Grant number: 13/04257-6
Support type:Scholarships abroad - Research
Effective date (Start): July 31, 2013
Effective date (End): February 27, 2014
Field of knowledge:Applied Social Sciences - Administration - Business Administration
Principal researcher:Rafael Felipe Schiozer
Grantee:Rafael Felipe Schiozer
Host: Franklin Allen
Home Institution: Escola de Administração de Empresas (EAESP). Fundação Getúlio Vargas (FGV). São Paulo , SP, Brazil
Research place: University of Pennsylvania, United States  

Abstract

During my visit to Wharton, I will be working simultaneously on two studies that have interconnected subjects. There will be synergies between these projects, since great part of the literature is common to them. Both are also well related to my latest research, dealing with financial stability, regulation of banking systems and the effects of financial crises, topics which are in vogue in the financial literature.

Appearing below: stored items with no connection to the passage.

O 2.232 6.563 5.589
O 7.643 7.976 5.6
Si 7.146 3.866 5.828
Si 6.57 6.749 5.81
Si 9.993 3.36 5.922
Si 3.713 6.039 5.982
Si 9.18 8.419 6.027
Si 0.732 6.16 6.091
Si 0.029 0.477 6.15
O 3.584 1.677 6.242
Si 4.358 3.107 6.331
O 1.559 10.446 6.359
Si 2.772 0.63 7.201
O 6.54 6.491 7.398
O 9.819 3.483 7.533
O 7.267 3.893 7.452
O 9.779 0.637 7.595
O 3.912 6.239 7.586
O 9.44 8.628 7.645
O 0.684 6.24 7.721
O 3.672 9.899 7.802
O 4.418 3.445 7.901
O 2.139 1.494 8.429
Si 8.556 4.02 8.407
Si 5.299 6.483 8.41
O 8.817 5.601 8.73
Si 9.726 9.904 8.671
O 5.288 7.993 8.97
Si 10.362 5.995 9.119
Si 4.208 9.182 9.149
Si 4.663 3.889 9.406
O 5.493 5.296 9.478
O 0.612 10.072 9.487
Si 1.473 0.952 9.821
O 8.611 3.228 9.807
O 8.509 9.986 9.75
O 0.321 4.693 10.025
O 3.002 8.494 9.972
O 4.979 10.295 10.037
O 10.483 7.27 10.121
O 3.263 4.117 10.179
O 5.498 2.783 10.251
O 0.401 2.058 10.352
Si 10.049 3.388 10.599
O 2.338 0.638 11.116
O 3.412 6.391 11.412
Si 8.363 9.964 11.367
Si 3.084 7.982 11.521
Si 5.242 10.153 11.624
Si 3.207 4.778 11.665
Si 0.039 7.625 11.73
O 6.826 9.71 11.824
Si 5.493 2.659 11.862
O 9.537 8.962 11.942
O 8.849 0.895 12.016
O 1.553 8.316 12.098
O 9.612 3.363 12.18
O 4.229 8.986 12.206
O 5.045 1.143 12.299
O 4.582 3.96 12.42
O 6.982 2.87 12.453
O 1.968 4.358 12.521
O 10.208 6.45 12.703
Si 8.467 2.331 12.774
Nd 0.905 0.345 12.871
O 3.556 6.657 13.951
Lu 0.808 5.137 14.089
O 8.709 2.1 14.307
O 1.436 1.818 14.489
Lu 4.913 5.091 14.491
O 6.782 6.098 14.658
O 10.249 10.208 14.887
O 1.012 7.032 15.123
O 2.31 4.647 15.572
Hf 10.18 1.732 15.65
Hf 3.073 7.413 15.67
O 10.256 3.855 15.805
O 4.838 8.866 15.765
O 4.834 3.49 15.931
Hf 10.36 8.458 15.921
Lu 2.885 2.649 16.003
Hf 6.467 7.447 16.007
O 8.273 8.489 16.105
O 1.933 9.139 16.245
O 4.717 6.292 16.31
O 0.984 1.436 17.285
O 9.015 1.515 17.301
Nd 8.646 4.661 17.303
Hf 4.915 10.017 17.416
O 3.448 0.962 17.51
Lu 1.291 4.996 17.525
O 2.606 6.639 17.542
O 10.13 6.624 17.486
O 6.427 0.791 17.604
O 6.913 6.175 17.56
Lu 5.073 4.626 17.804
O 10.29 9.404 17.767
Lu 8.162 9.968 17.83
O 6.286 8.656 18.024
Hf 1.758 10.042 18.026
O 2.845 3.584 18.06
O 6.965 3.544 18.172
O 3.578 9.054 18.532
O 10.28 3.729 18.698
Hf 10.195 1.855 18.977
Hf 6.557 1.977 19.262
Hf 3.366 2.082 19.324
Hf 6.891 7.189 19.328
Hf 2.994 7.303 19.348
Hf 10.159 7.505 19.309
O 8.43 8.547 19.444
O 4.929 3.259 19.544
O 1.372 8.614 19.515
O 4.903 6.313 19.607
O 4.904 0.713 19.749
O 1.504 0.952 19.706
O 8.396 0.966 19.711
O 1.368 6.031 19.75
O 8.498 6.004 19.748
O 3.171 1.972 21.411
O 6.676 1.969 21.41
O 10.173 1.972 21.414
O 3.17 7.223 21.413
O 6.675 7.219 21.408
O 10.176 7.22 21.408
O 3.174 4.693 21.607
O 6.674 4.692 21.601
O 10.175 4.692 21.61
O 3.173 9.945 21.61
O 6.675 9.941 21.604
O 10.173 9.943 21.605
Hf 1.422 0.559 21.896
Hf 4.925 0.557 21.893
Hf 8.424 0.558 21.895
Hf 1.424 5.808 21.896
Hf 4.924 5.807 21.892
Hf 8.425 5.806 21.89
Hf 3.174 3.22 22.996
Hf 6.674 3.221 22.994
Hf 10.173 3.221 23
Hf 3.173 8.471 22.998
Hf 6.674 8.469 22.994
Hf 10.173 8.47 22.994
O 1.423 1.926 23.371
O 4.923 1.924 23.365
O 8.424 1.926 23.37
O 1.424 4.369 23.424
O 4.925 4.366 23.419
O 8.42 4.369 23.421
O 1.421 7.176 23.371
O 4.926 7.173 23.366
O 8.425 7.175 23.364
O 1.421 9.618 23.422
O 4.925 9.616 23.42
O 8.422 9.617 23.421

A slab (Hf24Lu6Nd2O108Si24), relaxed in r2SCAN:
164
Lattice="10.5 0 0 0 10.5 0 0 0 29" pbc="T T F"
O 1.726 0.815 5.199
O 8.563 4.352 5.252
O 8.873 7.211 5.332
O 9.904 9.843 5.32
O 4.494 1.259 5.397
O 7.326 1.817 5.522
O 9.898 2.016 5.557
O 2.766 3.223 5.58
O 5.592 3.574 5.804
Si 0.227 0.651 5.861
Si 2.967 1.622 5.891
Si 8.563 2.838 5.938
Si 8.208 5.837 5.908
O 6.58 5.995 5.861
Si 5.797 2.002 6.065
O 1.761 5.754 6.084
Si 9.53 8.482 6.147
Si 2.728 4.519 6.533
Si 5.654 4.928 6.669
O 0.451 7.987 6.701
O 4.114 5.325 6.795
Si 1.43 6.865 7.235
O 8.553 8.902 7.361
O 0.432 0.506 7.476
O 2.876 1.287 7.485
O 8.64 5.703 7.479
O 5.712 1.647 7.636
O 8.455 3.114 7.552
O 2.188 3.916 7.949
O 2.737 7.598 7.866
O 6.353 4.644 8.116
Si 7.969 4.474 8.326
O 4.273 9.809 8.371
Si 1.719 0.686 8.46
O 0.811 6.047 8.488
Si 5.41 0.439 8.7
O 6.681 10.021 8.778
Si 3.17 8.748 8.907
Si 8.082 9.222 8.858
Si 1.611 4.812 9.208
O 1.856 9.685 9.15
O 9.138 10.263 9.44
O 1.37 1.543 9.76
O 8.367 4.199 9.84
O 8.041 7.938 9.873
O 2.856 5.144 10.123
O 5.184 1.12 10.173
O 0.425 4.371 10.288
O 3.611 8.133 10.327
Lu 0.025 0.241 10.775
Si 8.48 3.265 11.163
O 9.956 6.793 11.335
O 6.979 2.755 11.38
Si 8.675 7.857 11.381
Si 5.615 1.894 11.517
Si 10.349 5.239 11.542
O 9.432 1.983 11.565
O 5.384 5.761 11.718
Si 3.582 8.235 11.934
O 4.412 2.848 12.046
Lu 3.547 4.908 11.994
O 9.108 9.302 11.958
O 9.104 4.379 12.198
O 2.77 9.617 12.318
O 7.557 7.226 12.355
O 5.114 8.292 12.491
Si 6.007 6.91 12.604
O 2.817 6.992 12.627
O 0.997 5.018 12.702
O 5.936 0.999 12.875
O 0.542 0.352 13.034
Nd 8.273 0.485 13.449
Nd 0.837 2.734 13.471
Si 1.94 10.228 13.574
Lu 4.432 2.102 14.115
O 3.05 3.868 14.117
O 2.643 1.066 14.17
O 5.903 6.402 14.159
Lu 1.269 6.605 14.162
O 9.874 7.367 14.32
O 1.909 9.067 14.734
O 9.612 2.303 14.804
O 8.205 9.452 14.94
O 7.673 4.633 15.247
Si 6.734 5.951 15.44
Si 8.935 8.103 15.374
O 2.989 6.691 15.585
O 7.066 1.838 15.939
O 0.863 5.161 15.896
Lu 3.422 4.609 16.03
O 7.758 7.094 15.968
O 4.501 2.617 16.196
Hf 8.481 3.157 16.169
Hf 2.882 8.435 16.367
O 5.534 5.475 16.488
O 9.946 8.508 16.641
O 4.746 8.821 16.62
Hf 5.749 1.914 17.555
Hf 0.628 5.234 17.792
O 1.901 9.845 17.788
O 2.303 4.083 17.901
O 7.231 3.388 18.025
O 9.648 3.908 17.963
O 1.922 7.168 18.001
O 7.046 0.117 18.108
Hf 0.297 8.549 18.345
Hf 5.713 9.09 18.308
O 4.519 0.46 18.45
O 6.719 7.25 18.43
Lu 5.937 5.16 18.523
O 9.863 6.685 18.738
O 4.78 3.265 18.798
O 9.454 1.641 19.445
Hf 2.87 10.476 19.436
O 4.074 8.66 19.462
O 9.297 9.073 19.53
Hf 8.478 3.328 19.648
O 4.174 5.626 19.605
Hf 3.092 3.722 19.68
Hf 8.178 7.273 19.743
Hf 8.126 0.232 19.785
Hf 2.874 7.073 19.834
O 2.29 1.85 20.017
O 7.527 5.304 20.085
O 1.617 5.355 20.101
O 1.58 8.836 20.143
O 7.001 1.943 20.177
O 6.869 8.967 20.198
O 5.123 0.133 21.744
O 10.374 0.132 21.738
O 5.127 3.632 21.744
O 10.377 3.632 21.737
O 5.125 7.134 21.744
O 10.375 7.133 21.739
O 2.402 0.133 21.938
O 7.652 0.134 21.941
O 2.406 3.633 21.937
O 7.654 3.634 21.941
O 2.404 7.132 21.938
O 7.652 7.136 21.942
Hf 1.292 1.883 22.221
Hf 6.541 1.884 22.229
Hf 1.293 5.381 22.222
Hf 6.542 5.384 22.228
Hf 1.29 8.882 22.222
Hf 6.539 8.884 22.231
Hf 3.874 0.132 23.328
Hf 9.128 0.132 23.325
Hf 3.877 3.631 23.328
Hf 9.13 3.633 23.325
Hf 3.875 7.131 23.328
Hf 9.128 7.133 23.325
O 5.172 1.882 23.701
O 10.423 1.884 23.693
O 5.172 5.382 23.698
O 10.424 5.381 23.693
O 2.73 8.883 23.75
O 5.171 8.883 23.703
O 10.423 8.883 23.696
O 2.73 1.883 23.751
O 7.983 1.884 23.754
O 2.731 5.383 23.752
O 7.984 5.385 23.753
O 7.983 8.885 23.754

A slab (Hf24Lu6Nd2O108Si24), relaxed in r2SCAN:
164
Lattice="10.5 0 0 0 10.5 0 0 0 29" pbc="T T F"
O 9.453 1.031 5.21
O 2.692 1.472 5.223
O 0.976 9.902 5.202
O 3.265 4.152 5.445
O 9.105 8.671 5.409
O 3.424 9.337 5.396
O 4.354 6.725 5.468
O 8.498 3.562 5.592
Si 9.963 10.041 5.722
O 0.69 3.065 5.841
Si 2.359 10.477 5.817
O 5.934 4.643 5.88
O 8.193 6.123 5.936
Si 9.647 2.476 6.005
Si 2.338 2.895 5.973
Si 4.397 5.188 6.083
Si 4.208 8.184 6.215
Si 7.524 4.675 6.32
Si 8.807 7.499 6.542
O 5.645 8.907 6.494
O 9.979 10.101 7.344
O 2.252 0.192 7.45
O 10.143 7.243 7.405
O 2.799 2.696 7.529
O 9.347 2.107 7.568
O 3.351 7.867 7.569
O 7.769 8.031 7.649
O 7.481 0.161 7.696
O 3.961 5.355 7.652
Si 6.704 9.219 7.679
O 7.533 4.379 7.907
Si 9.003 0.622 8.126
Si 2.952 1.328 8.394
Si 3.072 6.487 8.404
O 1.5 6.109 8.537
O 4.458 0.77 8.658
Si 0.076 6.875 8.873
O 5.909 9.122 9.083
Si 8.366 4.667 9.287
O 9.353 5.944 9.353
O 9.38 0.254 9.662
O 2.138 1.506 9.786
O 9.443 3.517 9.775
O 0.095 8.196 9.81
Si 4.933 10.178 9.823
O 3.635 6.684 9.909
O 7.245 4.822 10.419
O 3.676 9.307 10.466
Si 9.938 9.487 10.592
O 5.704 0.456 10.991
Si 3.882 7.755 11.11
Si 1.474 1.093 11.185
Si 9.952 3.557 11.307
O 0.809 10.126 11.312
O 0.306 2.165 11.627
O 8.833 9.123 11.657
O 5.327 7.756 11.761
O 0.409 4.702 11.894
Si 7.239 4.33 11.972
O 8.621 3.451 12.226
O 5.969 3.451 12.261
O 2.746 7.483 12.282
O 2.547 1.169 12.397
Lu 4.754 1.775 12.408
Nd 6.78 9.169 12.664
O 7.494 5.695 12.843
O 2.948 3.912 13.242
Lu 1.633 5.762 13.225
O 4.976 10.442 13.504
Nd 2.472 9.527 13.597
Lu 0.737 2.494 13.871
Si 7.531 6.102 14.398
O 0.934 7.473 14.482
O 4.837 2.458 14.597
Si 3.548 3.412 14.646
O 6.836 7.556 14.552
O 0.778 0.382 14.735
O 9.392 2.269 14.806
O 0.79 4.527 14.947
O 9.096 6.229 15.004
O 7.317 10.282 14.974
O 6.91 4.881 15.248
O 2.333 2.504 15.348
Lu 5.366 0.556 15.539
O 3.377 10.337 15.507
Si 10.211 7.402 15.554
O 3.682 4.591 15.736
O 9.357 8.782 15.673
Hf 9.029 0.597 15.898
Lu 8.804 3.914 16.061
Hf 7.321 8.524 16.355
Hf 1.841 0.643 16.461
Hf 1.696 4.196 16.745
O 7.784 1.976 16.823
Lu 5.516 4.532 16.936
O 0.218 6.952 17.061
O 5.576 9.354 17.112
O 10.48 0.983 17.27
O 7.522 6.933 17.363
O 10.403 3.712 17.503
O 1.882 9.462 17.481
O 8.075 9.941 17.641
O 2.225 2.326 17.818
O 7.54 4.276 17.776
O 2.501 5.523 17.889
O 5.217 2.539 18.041
O 5.296 5.909 18.466
Si 10.486 7.24 18.683
Hf 7.107 2.463 18.789
Hf 0.262 2.276 18.952
O 10.043 8.778 19.009
Hf 5.355 9.343 19.086
Hf 7.407 5.943 19.163
O 9.407 6.194 19.206
O 3.848 0.241 19.311
Hf 2.202 9.368 19.34
O 8.966 1.46 19.386
O 3.856 8.07 19.434
Hf 3.375 2.405 19.529
Hf 3.516 5.97 19.462
Hf 8.58 10.001 19.508
O 1.378 7.345 19.648
O 6.604 0.42 19.779
O 6.71 7.899 19.835
O 1.266 0.673 19.872
O 1.4 3.631 19.876
O 4.056 4.12 19.958
O 6.822 4.075 19.979
O 2.644 2.353 21.52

The first project is a cross-country study on the perception of depositors about implicit state-provided guarantees to large banks (popularly known as too-big-to-fail policy). Two shocks will be used for the empirical identification strategy: i) the global financial crisis of 2008/09 and; ii) the sovereign crisis of countries in the Eurozone. The underlying idea is that, during the first crisis, banks considered too big to fail may have received deposits as they enjoyed an implicit (and sometimes explicit) guarantee from their governments. In the second shock, given the weak fiscal condition of some countries, big banks in these countries would have little chance of being bailed out in case of necessity, unlike banks from countries with a solid fiscal situation. Therefore, my hypothesis is that the foreign subsidiaries of banks with an international presence, but headquartered in countries with a weak fiscal condition (such as Santander) are disadvantaged against large banks from fiscally-sound countries (such as Deutsche Bank and Standard Chartered). The second study investigates the transmission of financial crises to credit, using the global financial crisis of 2008/09 as an exogenous shock. It is in principle a study on the Brazilian financial system, with great possibility of being extended to a cross-country study in emerging markets. (AU)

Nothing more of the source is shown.